Meet Jan Brewer, a bright new face in the GOP crowd
Two weeks ago, Jan Brewer’s approval rating was underwater at just 40%, but then the Arizona legislature sent Senate Bill 1070 to her desk. The Republican governor, who has been in office for only 15 months, signed it. Now she’s enjoying an approval rating of 56 percent, a sixteen-point bounce, according to the most recent survey by Rasmussen Reports.
For Brewer, the tough, but locally very popular immigration measure couldn’t have reached her desk at a more opportune time, as she is up re-election in November. She became governor thanks to President Obama, who tapped her predecessor Janet Napolitano to head up the Department of Homeland Security, and to Arizona’s constitution, which makes it one of only a handful of states which don’t have lieutenant governors.

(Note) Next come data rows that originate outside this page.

DFT results

tetragonal ZrAg6Al (P4/mmm, #123) was studied in DFT (PBEsol), where its density of states within about 0.2 eV of the Fermi level equals 0.435 states/eV per atom, its elastic constant C11 equals 192.6 GPa, its elastic constant C12 equals 41.35 GPa, its elastic constant C13 equals 108.0 GPa, its elastic constant C33 equals 159.9 GPa and its elastic constant C44 equals 47.57 GPa.

Within DFT (LDA), Sc4RuAg3 (P4/mmm) is found to have a calculated band gap of 0.00 eV.

Within RPA@r2SCAN, tetragonal Nb3Cr2 (I4/mmm, #139) is found to have a formation energy of 0.06 eV per atom.

tetragonal Fe5GaSi2 (I4/mmm, #139) was studied in PET-OMat-S (machine-learned potential), where its bulk modulus equals 208 GPa.

tetragonal LaLuBi2 (P4/mmm, #123) was studied in DFT (PBEsol), where its bulk modulus equals 56 GPa.

orthorhombic NbV2As (Cmcm, #63) (lattice parameters set to NbV2P values) was studied in DFT (r2SCAN), where its calculated band gap equals 0.00 eV.

Within DFT (PBEsol), trigonal RbFeO6I (P312, #149) (remark: doubtful: two programs disagree under PBEsol) is found to have a formation energy of -0.93 eV per atom.

Within optB86b-vdW, orthorhombic NiPdIn2 (Pmm2, #25) (biaxial ε∥ = +1%, (001) plane) is found to have a density of states within about 0.4 eV of the Fermi level of 0.429 states/eV per atom.

A nanosheet of ordered PbS0.5Se0.5 (biaxial strain ε∥ = -0.8%) was studied in DFT (PBEsol) (remark: doubtful), where its hole mass (harmonic mean over directions) equals 0.144 m_e.

monoclinic Sc2Ge2Se7 (C2/m, #12) was studied in DFT (r2SCAN), where its mean distance from the Se site to its first shell of neighbours equals 2.365 Å.

Within DFT (r2SCAN), rhombohedral iridium trioxide (IrO3) (R-3c, #167) is found to have a calculated band gap of 0.00 eV.

triclinic C3H6Cl6Si3 (P-1, #2) was studied in r2SCAN+D3(BJ) (remark: doubtful), where its mean electron effective mass equals 2.78 electron masses.

PbGeTeO6 (P312) was studied in MACE-MPA-0 (machine-learned potential), where its formation energy equals -1.51 eV per atom.

Within mBEEF, Pb7In3O2 (Cmmm) (remark: doubtful: it includes the strain energy of another functional's geometry) is found to have a formation energy of -0.21 eV per atom.

La3AuN3 (P4/mmm) (+1.5% uniaxial strain along [100]) was studied in r2SCAN+SOC, where its volume equals 18.6 Å³ per atom.

tetragonal LaPt2Ni (P4/mmm, #123) was studied in PET-OMat-S (machine-learned potential) (remark: without LO-TO splitting), where its highest zone-center phonon frequency equals 165 cm⁻¹.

Simulation summary

formula	space group	experimental value	theory	ΔEf [eV atom⁻¹]
Ca2La2TaNbV2O12	Pc	-	r2SCAN+U	-3.29
Ge3As2Te3	R3m	-	rev-vdW-DF2	-0.04
PbBi12O20	I23	-	HSE06	-1.07
Bi7Te10I	P3m1	-	r2SCAN+rVV10	-0.29
GdFeCo	Imma	-	r2SCAN	-0.08
Cs3Cu5O4	P21	-	r2SCAN+U	-1.00
BaAgCuSiSe4	Cc	-	r2SCAN	-0.92
La4Ni2HfTiO12	P-1	-	r2SCAN+U	-3.29
tetragonal LaVO4	I41/amd	-	r2SCAN+U	-3.21
PbC2NH8I2Br	P1	-	optB86b-vdW	-0.36
Ca2InTeO6	P21/c	-	r2SCAN	-2.17
TeO2	P21/c	TeO2 (P41212): formation enthalpy = -77.3 kcal/mol, or -1.12 eV/atom (298 K)	HSE06+D3	-0.99
DyVO4	I41/a	-	r2SCAN	-3.29
BiPSe3	R3c	-	r2SCAN	-0.18
Sr16Al8Ta3Nb5O48	R-3m	-	HSE06	-3.13
Tl2Ca2O5	Cmc21	-	r2SCAN	-1.89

DFT results

Formula; Space group; Method; Bulk modulus B_0 [GPa]
Mo2PtNi; No. 65; MACE-MPA-0 (machine-learned potential); 267
BaSn2O3; No. 15; DFT-PBEsol; 44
Pt$_{2}$RuNb (No. 123); HISS+SOC; V/N: 14.8 Å^3/atom
AlY$_{3}$O (No. 221); MS2; electronic density of states near the Fermi level (within about 0.2 eV): 0.591 states/eV per atom
Ga$_{2}$Cu$_{3}$Ag (No. 156), same cell size and shape as AgCu$_{3}$Al$_{2}$; hybrid DFT (HSE06); electronic density of states near the Fermi level (within about 0.2 eV): 0.233 states/eV per atom
TaTlKCsSe$_{4}$ (No. 23); DFT (PBEsol); E$_{form}$: -0.91 eV atom⁻¹
InBSb$_{2}$ (No. 115), uniaxial strain ∥ [100]: +2%; DFT (r2SCAN); electronic density of states near the Fermi level (within about 0.2 eV): 0.088 states/eV per atom; energy difference ΔE with respect to the unstrained lattice: 2.631 meV atom⁻¹; uniaxial stress σ (positive in tension): 1.534 GPa
BaMoPO6 (P312); DFT (r2SCAN) (remark: not the ground state); E$_{form}$: -2.42 eV atom⁻¹
BaPbO3 (Imma); DFT (r2SCAN); V/N: 15.8 Å^3/atom; vs experiment: volume = 15.44 Å³/atom (diffraction)
Sr$_{3}$Ca$_{3}$As$_{4}$P$_{2}$ (No. 189); hybrid DFT (HSE06); calculated lowest direct bandgap: 1.504 eV
Co2FePd5 (I4/mmm); WC; electronic density of states near the Fermi level (within about 0.2 eV): 0.974 states/eV per atom; spin polarization near E$_{F}$: -71.66 %; largest single-site spin moment (m$_{max}$): 3.236 μB
LiAg$_{2}$Sb (No. 194); DFT (r2SCAN); theoretical density: 7.041 g/cc; mean nearest-neighbour distance: 2.757 Å; unit-cell edge length a: 4.732 Å; unit-cell edge length c: 8.377 Å; mean interatomic distance between silver and its 11 nearest neighbouring atoms: 3.018 Å
beta-PbO$_{2}$ (No. 136), (100) plane strained biaxially by +2.4%; vdW-DF3-opt1 (remark: without LO-TO splitting); highest-frequency Γ mode without LO–TO splitting: 591 cm-1; vs experiment: unstrained PbO2 (P42/mnm): highest zone-centre phonon = 653 cm⁻¹ (Raman)
Ag3Si (Cmmm); DFT (r2SCAN); V/N: 16.7 Å^3/atom
AlIrOsZr (No. 216); DFT (r2SCAN); theoretical density: 13.28 g/cc; mean nearest-neighbour distance: 2.729 Å; unit-cell edge length a: 6.303 Å; average distance from the Zr site to its 8 nearest neighbors: 2.729 Å
AuSr$_{2}$Sb (No. 225); DFT (r2SCAN); unit-cell edge length a: 7.882 Å; theoretical density: 6.699 g/cc; mean nearest-neighbour distance: 3.413 Å
Al$_{3}$Ru$_{4}$Ge (No. 229); LAK; V/N: 13.6 Å^3/atom
NbPdGe (P63mc); hybrid DFT (HSE06); electronic density of states near the Fermi level (within about 0.2 eV): 0.389 states/eV per atom
In$_{2}$CuAgS$_{2}$Te$_{2}$ (No. 5); HISS; calculated lowest direct bandgap: 1.413 eV
RhRuZrMg (No. 99); DFT (r2SCAN); electronic density of states near the Fermi level (within about 0.2 eV): 0.404 states/eV per atom; average Fermi velocity: 5.695 10⁵ m/s; direction-averaged ω$_{p}$: 4.979 eV; Drude plasma frequency for light polarized in the basal plane: 4.836 eV; ħω_p,c: 5.252 eV; mean ρ$_{0}$ × λ over crystal directions: 12.80 10⁻¹⁶ Ω m²
Ag$_{3}$Ru (No. 187); DFT (PBEsol); electronic density of states near the Fermi level (within about 0.2 eV): 0.772 states/eV per atom; spin polarization near E$_{F}$: 3.34 %; G$_{H}$: 51.47 GPa; Hill-averaged Young's modulus: 139.1 GPa; elastic stiffness c11: 258.1 GPa; elastic stiffness c12: 140.5 GPa
A15 V$_{3}$Ge; DFT (LDA); V/N: 12.7 Å^3/atom; vs experiment: volume = 13.48 Å³/atom (diffraction)
Nb$_{2}$TaN$_{3}$ (No. 186); DFT (PBEsol); V/N: 12.8 Å^3/atom
ZrSeTe (No. 12); rVV10 (remark: without LO-TO splitting); highest-frequency Γ mode without LO–TO splitting: 222 cm-1
MgTiO3 (C2/m); DFT (r2SCAN); average distance from the Ti site to its 4 nearest neighbors: 1.825 Å
NiInSb (No. 216); hybrid DFT (HSE06); electronic density of states near the Fermi level (within about 0.2 eV): 0.269 states/eV per atom; average Fermi velocity: 9.267 10⁵ m/s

Calculated properties

Ba2Sr6Au(111) surface [#225], 7.0 Å film by r2SCAN+SOC (remark: doubtful) -> average DOS within approximately ±0.2 eV of the Fermi level 1.072 states/eV per atom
Formula & Symmetry & System & Theory & Remark & Result \\
\hline
amorphous Al3O3N & - & reaction Al-O + H2O → Al-OH + H-O of one molecule with one Al-O bond, at one 1.85 Å bond picked for a low transition state, with the attacked Al bonded to 4 O and 1 N, and the leaving O to 3 Al at angles of 132° and 139° to the bond & r²SCAN+rVV10 & barely checked against measurements; a learned potential made the glass; other bonds change too; probably about 0.2 eV too low, to judge by coupled cluster on molecules; the search is unsure in glasses with a metal; includes the molecule's move from another atom, where it may react more easily; a higher saddle may lie on the way & activation barrier ΔE‡ referenced to the molecule's most stable precursor state at the bond 0.19 eV \\
gas-phase electron-impact dissociative ionization SbOCl2 + e⁻ → O⁺ + SbCl2 + 2e⁻ & - & - & ωB97M-V//ωB97X-D3(BJ) & not checked against measurements & thermochemical threshold at 0 K 16.72 eV \\
amorphous InGaZnO4 of low density (5.24 g/cm³) & - & O atom (bonded to 1 Ga and 2 Zn; 3.01 Å from the defect) at an O vacancy holding one H (charge -1; as H on metal; the missing O was bonded to 2 Ga and 1 Zn; nearest metals Ga at 1.8 Å, Ga at 1.9 Å, Zn at 2.4 Å, Zn at 3.1 Å and Zn at 3.3 Å) & r2SCAN meta-GGA & such values missed their lab check; a learned potential made the glass; metals trap two of the electrons, and in HSE06 such forms are almost never as stable as charge +1 & electric quadrupole coupling constant C_Q of the O-17 nucleus 2.75 MHz; EFG tensor asymmetry 0.65 \\
CHCHCCHCHC adsorbed on the Ni (111) facet & - & - & rev-vdW-DF2 & this method missed its lab check & formation energy referenced to gas-phase CH4 and H2 6.58 eV \\
pristine InP (110) facet & - & Cl atom (in ClMoO2; bonded to Mo) of the adsorbed product of the step MoO2Cl2 → MoO2Cl* + Cl*, adsorption density 0.68 nm⁻² & r²SCAN ΔSCF on r²SCAN+rVV10 geometries & its lab check passed, but had no case like this; the product may have lower forms; less sure, as electrons probably drifted into a level that the hole pulls down & binding energy Eb of the chlorine 2p3/2 level with respect to the vacuum level of the surface without adsorbates (calibrated to one measured line) 204.34 eV \\
Si2ON2 & Cmc21 & antimony replacing silicon & r²SCAN with HSE06 band edges & a charge may not be stable; an unsure finite-size correction; the carriers may be the host's own; the host's gap may be too narrow; this method missed its lab check & (-3/-4) transition level above the valence band 6.39 eV; (-3/-4) transition level below the conduction band 0.23 eV \\
Al3Ti & I4/mmm & (213) surface, outer planes as cut: Al/Al/Al/Ti at depths of 0.0/0.4/0.7/1.1 Å, axes: 3.8 × 3.8 × 8.6 Å & RPBE//rev-vdW-DF2 & not checked against measurements & surface energy per unit area (at mid-range chemical potentials) 1.51 J/m2 \\
thermal ALD of Mo on Mo(110) from Mo(CH2CHCH2)Cp(CO)2, then O3 & - & doses: 10 Pa for 2 s then 100 Pa for 10 s, with 5 s purges & a mean-field microkinetic model on RPBE//rev-vdW-DF2 (worse than guessing on published processes) & this model missed its lab check; the precursor already loosens a ligand as it lands; the model has no sink for the precursor's carbon, so any that stays limits growth; saturation is unsure, as dense layers rebuild the surface; no growth of Mo, with solid Mo4O11 favoured; that may be false, as this functional puts deposition too far uphill & net growth per cycle (GPC) of Mo at 100 °C 0.00 atoms/nm²; net growth per cycle (GPC) of Mo at 200 °C 0.00 atoms/nm² \\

formula; symmetry; case; theory; result; measured
W4Mo; #166; -; rSCAN; calculated Eg 0.0 eV; -
HfN; P-6m2; -; LDA; "density of states within about 0.2 eV of the Fermi energy 0.726 states/eV per atom; Fermi velocity averaged over the Fermi surface 3.557 10⁵ m/s; E − E_rocksalt 407.3 meV/atom"; -
AgCl; F-43m; +2% uniaxial strain along [110]; HSE06@PBE; calculated Eg 2.7 eV; unstrained AgCl (Fm-3m): band gap 3.2 eV (298 K)
TiNbSi4; #22; -; PBEsol; density of states within about 0.2 eV of the Fermi energy 0.256 states/eV per atom; -
HgAl2Te4; #82; at 4 GPa; LDA; calculated Eg 0.9 eV; -
CoNiGeSi; #4; -; PBEsol; volume 11 Å³ per atom; -
K4CuCrS4; #23; -1% biaxial strain parallel to (001); PBEsol; net magnetization 0.3 μB per atom; -
HfMoN2; #164; -; SCAN; density of states within about 0.2 eV of the Fermi energy 0.297 states/eV per atom; -
In2SeS; #187; -; SevenNet-0+D3(BJ) (machine-learned potential); "shear modulus (VRH average) 14.80 GPa; E_Hill 39.30 GPa; elastic constant C11 73.33 GPa; elastic constant C12 34.72 GPa; elastic constant C13 17.94 GPa; elastic constant C33 59.61 GPa"; -
Pb2SnTiO6; #99; -; PBEsol; "minimum optical phonon frequency ω_min at the Γ point (imaginary modes negative) -90.95 cm⁻¹; mean electronic dielectric constant ε∞ 6.768"; -
Au2AlSn; P-6m2; -0.75% uniaxial strain along [0001]; PBEsol; volume 20 Å³ per atom; -
MnCoNi2; #47; -; PET-OMat-S (machine-learned potential); heat of formation 0.0 eV atom⁻¹; -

First-principles data

1. OH adsorbed on bare β-Mo2N(001), coverage 0.69 per nm², intact: RPBE (remark: the surface is metastable, as it has a lower form) shortest bond from adsorbate O to surface Mo 1.98 angstrom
First-principles data

| Crystal | Symmetry | Theory | Mean atomic volume [A^3/atom] |
|---|---|---|---|
| AlMo | P6₃/mmc | DFT-LDA | 14.9 |
| Al₃RhCo₂ | Cmmm | DFT (PBEsol) | 11.9 |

Computed values

When Mo2Se3Te (space group P-6m2, hexagonal) is calculated with r2SCAN+rVV10, the distance to the next valence band is 1.08 eV.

At the PET-MAD-S 1.6+D3(BJ) (machine-learned potential) level, rubidium tantalum fluoride (RbTaF6) [Fm-3m] shows a bulk modulus of 16 GPa.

DFT results

Compound	Space group	Case	Functional	Remark	Result
orthorhombic ordered RbKSe0.5S0.5	Pmn21, no. 31	-	CAM-B3LYP	-	computed electronic band gap 5.7 eV
tetragonal TiTaGe	I4/mmm, no. 139	-	HSE12+SOC	-	computed electronic band gap 0.0 eV
Cd2Sn2AsSb3	C2	-	r²SCAN	-	unit-cell parameter a 14.21 angstrom; lattice parameter b 6.483 angstrom; cell length c 6.445 angstrom; crystal density 5.637 g/cm^3; mean NN distance 2.721 angstrom; β (conventional cell) 116.4 deg
monoclinic SrC2	C2/m, no. 12	-	PBEsol	-	static k value 9
triclinic SeIBr	P1, no. 1	-	HSE06+D3(BJ)	-	largest normal-mode wavenumber at the simulation cell's Brillouin-zone center 279.6 cm⁻¹
orthorhombic Zn2In	Pmmn, no. 59	-	PBEsol	-	computed electronic band gap 0.0 eV
TiSe2Br2	C2/m	on the lattice of ZrSe2Br2	HSE06+D3	without LO-TO splitting	highest-frequency Γ mode without LO–TO splitting 353 cm⁻¹
tetragonal CaSnS2	P4/mmm, no. 123	-	r²SCAN	-	crystal density 3.869 g/cm^3; mean NN distance 2.879 angstrom; unit-cell parameter a 4.076 angstrom; cell length c 5.759 angstrom; mean distance between the sulfur site and the 6 closest atoms 2.881 angstrom
rhombohedral Ca3MoO6	R-3, no. 148	-	PBEsol	-	B0 116 GPa
orthorhombic SrAuZnSi2	F222, no. 22	-	OFR2	-	density of electronic states g(E) within roughly 0.4 eV on either side of the Fermi level 0.234 states/eV per atom
Mg3Pd4In2	P-3m1	-	LDA	-	density of electronic states g(E) within roughly 0.2 eV on either side of the Fermi level 0.349 states/eV per atom
rhombohedral CsK2BiF6	R3, no. 146	-	r²SCAN	-	static k value 7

{"formula": "rhombohedral CaSrBr4(11-20) surface", "sg": "R-3m, rhombohedral", "case": "7.8 Å slab", "xc": "GGA-PBE", "electron affinity [eV]": 2.20}
{"formula": "monoclinic TeCrO6", "sg": "Pm, monoclinic", "case": "atomically thin sheet, 2-layer slab", "xc": "PBE+D3(BJ)", "remark": "doubtful", "electron affinity [eV]": 6.82}
{"formula": "tetragonal ZnCa2N2(110) surface", "sg": "I4/mmm, tetragonal", "case": "10.0 Å slab", "xc": "GGA-PBEsol", "electron affinity [eV]": 2.64}
{"formula": "rhombohedral SnSiGe2(11-20) surface", "sg": "R3m, rhombohedral", "case": "film thickness: 4.1 Å, termination: H", "xc": "GGA-PBE", "electron affinity [eV]": 3.10}
{"formula": "wurtzite cadmium oxide(10-10) surface", "case": "9.4 Å slab", "xc": "GGA-PBEsol", "electron affinity [eV]": 5.34}
{"formula": "orthorhombic GeSc2SeTe3(100) surface", "sg": "Imm2, orthorhombic", "case": "11.4 Å slab", "xc": "GGA-PBEsol", "electron affinity [eV]": 4.35}
{"formula": "wurtzite ZnO", "sg": "P63mc", "case": "(10-10) surface, 11.4 Å film", "measured": "electron affinity 4.6 eV (single crystal, (10-10) face, sputtered and annealed, extrapolated to time zero after annealing, ARUPS)", "xc": "GGA-PBEsol", "electron affinity [eV]": 5.04}
{"formula": "trigonal CuLiClBr(11-20) surface", "sg": "P3m1, trigonal", "case": "3.9 Å slab", "xc": "WC", "electron affinity [eV]": 2.04}
{"formula": "cubic carbon(110) surface", "sg": "Fd-3m, cubic", "case": "film thickness: 18.9 Å, termination: H", "xc": "HSE06@PBE", "electron affinity [eV]": 0.81}
{"formula": "monoclinic ZrHf3S8", "sg": "P2/m, monoclinic", "case": "atomically thin sheet, 2-layer slab", "xc": "rev-vdW-DF2", "electron affinity [eV]": 5.45}
{"formula": "monoclinic NaSb(001) surface", "sg": "P21/c, monoclinic", "case": "5.6 Å slab", "xc": "GGA-PBE", "electron affinity [eV]": 2.46}
{"formula": "monoclinic HfSSe", "sg": "C2/m, monoclinic", "case": "atomically thin sheet, 1 ML", "xc": "optB88-vdW", "remark": "doubtful: the k-points may have missed a band edge, or a crossing of bands", "electron affinity [eV]": 5.22}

First-principles data

hexagonal ordered NbS$_{0.5}$Se$_{1.5}$ (space group P$\bar{6}$m2, #187) | vdW-DF-C09 | electronic density of states near the Fermi level (within about 0.4 eV) 0.743 states/eV per atom
rhombohedral In$_4$N$_2$PAs (space group R3m, #160), sulfur substituting for nitrogen (SN) (site 2 of 2), 1/8 substitution | GGA-PBEsol | electronic density of states near the Fermi level (within about 0.4 eV) 0.126 states/eV per atom
hexagonal ordered Hf$_{0.75}$Zr$_{0.25}$N (space group P$\bar{6}$m2, #187), carbon substituting for nitrogen (CN) (next to 6 Hf), 1/16 substitution | GGA-PBEsol | electronic density of states near the Fermi level (within about 0.4 eV) 0.245 states/eV per atom
RbO8 (space group C2/m) | HSE06 | electronic density of states near the Fermi level (within about 0.4 eV) 0.180 states/eV per atom
cubic MgLa$_3$O (space group Pm$\bar{3}$m, #221) | HSE06 | electronic density of states near the Fermi level (within about 0.4 eV) 0.702 states/eV per atom
hexagonal Ta$_2$RuAl$_3$ (space group P6$_3$/mmc, #194) | HSEsol+SOC | electronic density of states near the Fermi level (within about 0.4 eV) 0.482 states/eV per atom
Zr3Mn2Au (space group P4/mmm), neutral Mn-on-Zr antisite (13-fold site), 24-atom cell | r²SCAN | electronic density of states near the Fermi level (within about 0.4 eV) 0.873 states/eV per atom | degree of spin polarisation around E$_F$ -24.29 % | net spin magnetic moment per cell 21.52 μ_B | largest single-site spin moment (m$_{max}$) 3.981 μ_B
rhombohedral Co$_3$Cu$_3$S$_8$ (space group R$\bar{3}$m, #166) | rVV10 | electronic density of states near the Fermi level (within about 0.4 eV) 0.601 states/eV per atom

Simulation summary

N on O's site in amorphous In-Ga-Zn oxide (In:Ga:Zn = 2:1:3), at an O site originally bonded to In at 2.19 Å, In at 2.22 Å, In at 2.23 Å, In at 2.25 Å, Fermi level at the conduction band minimum, against ½N2 and ½O2
functional: r2SCAN
remark: a learned potential made the glass; not checked against measurements, and a related check on crystals missed; a single hole may be bound too weakly; one site in one model; includes a lasting rearrangement of the glass
ΔE_f (charge 0): 4.71 eV

hydrogenated amorphous silicon carbonitride (SiCN:H) with 21% H (modelled as Si46N32C26H28), reaction Si-C + H2O → Si-OH + H-C of one molecule with one Si-C bond, at one 1.91 Å bond picked for a low product, with the attacked Si bonded to 2 N and 2 C, and the leaving C to 1 H and 3 Si at angles of 84°, 114° and 122° to the bond
functional: rev-vdW-DF2 on r2SCAN+rVV10 geometries
remark: barely checked against measurements; the glass is a bond-switching model; this glass's gap and easiest reactions may be those of defects; probably about 0.2 eV too low, to judge by coupled cluster on molecules
transition state energy E_TS (referenced to the free gas and pristine glass): 0.97 eV
transition-state energy above the molecule's lowest state beside the bond: 1.60 eV

aqueous cleavage of the Ga-O bond of Ga(OH)2(H2O)-OSn(OH)3 (a cluster model of an oxide of In, Ga, Zn or Sn, such as IGZO or ITO) by HF2⁻, 3 extra explicit H2O, [etchant] = 1 M, incoming ligand coordinates to the metal first
functional: LC-ωPBE-D3(BJ)/SMD//B3LYP-D4
remark: this method missed its lab check; the change with temperature is unreliable; the metal has fewer neighbors than in many solids, so may react far more easily than its film; the metal may hold too few waters; ωB97M-V's barriers on metals are below measured ones; forms with a further bridge, which can be much lower, were left out
log10(k_Eyring/s⁻¹) per bond at 80 °C with 1 mol/L etchant: 9.9

CCHCHC* → 2 CHC* on Ru(10-11)
functional: r2SCAN+rVV10//rev-vdW-DF2
remark: the same calculation in rev-vdW-DF2 missed its lab check
E_a from the adsorbed reactant: 1.52 eV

First-principles data

| compound | symmetry | method | remark | Pugh's ratio B/G | longitudinal elastic wave velocity (v_l) [km s⁻¹] | speed of sound (transverse waves) [km s⁻¹] | average acoustic velocity [km s⁻¹] | Debye temp. [K] | minimum phonon thermal conductivity [W/m·K] |
|---|---|---|---|---|---|---|---|---|---|
| ZrPdSi | Pnma | DFT-r2SCAN | metallic, and in good metals electrons carry most of the heat | 1.76 | 6.30 | 3.59 | 3.99 | 467 | 1.2 |
| Zr5AlPb3 | P6_3/mcm | DFT-r2SCAN | metallic, and in good metals electrons carry most of the heat | 1.59 | 4.61 | 2.69 | 2.99 | 316 | 0.70 |
| LaCu2Al10 | Fmmm | DFT-r2SCAN | metallic, and in good metals electrons carry most of the heat | 2.05 | 5.99 | 3.26 | 3.63 | 423 | 1.1 |
| FeSn3(PO4)6 | R3 | r²SCAN+U | - | 1.42 | 5.38 | 3.24 | 3.59 | 444 | 1.1 |
| Rb2Pd(NO2)2Cl2 | Cmce | DFT-r2SCAN | - | 1.93 | 2.90 | 1.61 | 1.79 | 195 | 0.46 |
| Ag2BeSnTe4 | I-42m | r²SCAN+rVV10 | - | 2.99 | 3.43 | 1.65 | 1.85 | 178 | 0.39 |
| Zr2Rh3Au | P-3m1 | DFT-r2SCAN | metallic, and in good metals electrons carry most of the heat | 3.92 | 4.76 | 2.07 | 2.34 | 273 | 0.76 |
| Sr2MgIr4Ga3 | P-4m2 | DFT-r2SCAN | metallic, and in good metals electrons carry most of the heat | 2.72 | 4.10 | 2.04 | 2.29 | 254 | 0.63 |
| Nb4W4Mo3 | C2/m | DFT-r2SCAN | metallic, and in good metals electrons carry most of the heat | 2.49 | 5.50 | 2.82 | 3.15 | 369 | 0.96 |
| AgRu(SO4)2 | C2/m | DFT-r2SCAN | - | 1.96 | 4.52 | 2.49 | 2.78 | 354 | 0.97 |
| Sr2ScAsO6 | Fm-3m | DFT-r2SCAN | - | 1.52 | 7.70 | 4.56 | 5.05 | 658 | 1.8 |
| Y3MnAlS7 | P6_3 | DFT-r2SCAN | - | 1.66 | 5.46 | 3.16 | 3.50 | 379 | 0.87 |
Computed values

* SnVO₄ (I4₁md, tetragonal): r2SCAN+U shifted to the HSE06 gap ordinary-ray index of refraction at a wavelength of 589 nm 2.35, refractive index n_c at 589 nm 2.40
* Mg₂InVN₄ (Pmn2₁, orthorhombic): r2SCAN shifted to the HSE06 gap refractive index along the a axis at 589 nm 2.56, n_b(589 nm) 2.42, refractive index n_c at 589 nm 2.54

Brewer had been Arizona’s secretary of state for nine years when Napolitano resigned to go to Washington, and by state law was next in line for the governor’s mansion. Before becoming secretary of state in 2003, she had been chairperson of the Maricopa County Board of Supervisors for six years, a State Senator for nine years and a State Representative for four.
In addition to signing the immigration bill into law, Brewer has found favor with conservatives in her state by signing legislation that allows Arizonans to carry their guns into bars, unless s bar specifically prohibits them, and she signed another measure which citizens to carry concealed without having to get a permit. But Arizona’s liberals are just as angry over the two firearms laws and the new immigration measure as the state’s conservatives are pleased. To say there is a lot of passion on both sides of these issues in the Grand Canyon State would be to make an understatement. Brewer has further drawn the ire of liberals by signing a bill which repealed a law Napolitano had championed which had allowed domestic partners of state employees to be considered as “dependents,” equal status to married spouses. Lesbians and gays are still seething over Brewer’s action.
But at least she can claim that she did it to save the state money ($3 million), as Arizona, like many other states, is facing a budget crisis. Years of stewardship by Napolitano has left the state $263 million over budget. To bring the budget into balance, Brewer had asked the state legislature to eliminate some government agencies — a move unpopular with liberals — and called on the lawmakers to raise the state sales tax by 1 cent per dollar — equally unpopular with conservatives.
Signing controversial bills and trying to balance the budget were largely responsible for Brewer’s previously low approval ratings, but if her numbers stay at or near their current above-the-water mark, it bodes well for her chances of re-election against State Attorney General Terry Goddard, a Democrat, her most likely opponent. Also in Brewer’s favor, the governor has called upon a special state legislative session to join in the class-action lawsuit by eighteen state Attorneys General to challenge the constitutionality of the very unpopular Obamacare legislation. It can’t help Goddard’s chances, should he decide to challenge Brewer, that he has refused to join the other states in the lawsuit.
All of the attention focused on Brewer for signing the immigration measure has not only boosted her poll numbers but her status in the GOP as well. The Republicans are a party always on the lookout for new stars, and Jan Brewer seems to have achieved start status virtually overnight. She joins an increasing number of conservative women — including Sarah Palin, Michele Bachmann, Marsha Blackburn, Liz Cheney, and others — who may be able to change the image of the GOP from that of the party of old men. Brewer met with Palin when the former Alaska governor was in Arizona last weekend, and the two were the subjects of no small number of photographs that were taken when they showed up at Chase Field to take in a Diamondbacks baseball game.
Should Brewer win another term as governor, she will increasingly be mentioned as a possible vice presidential candidates on the 2012 GOP ticket, even though it’s far from settled this early in the game on whose ticket that would be.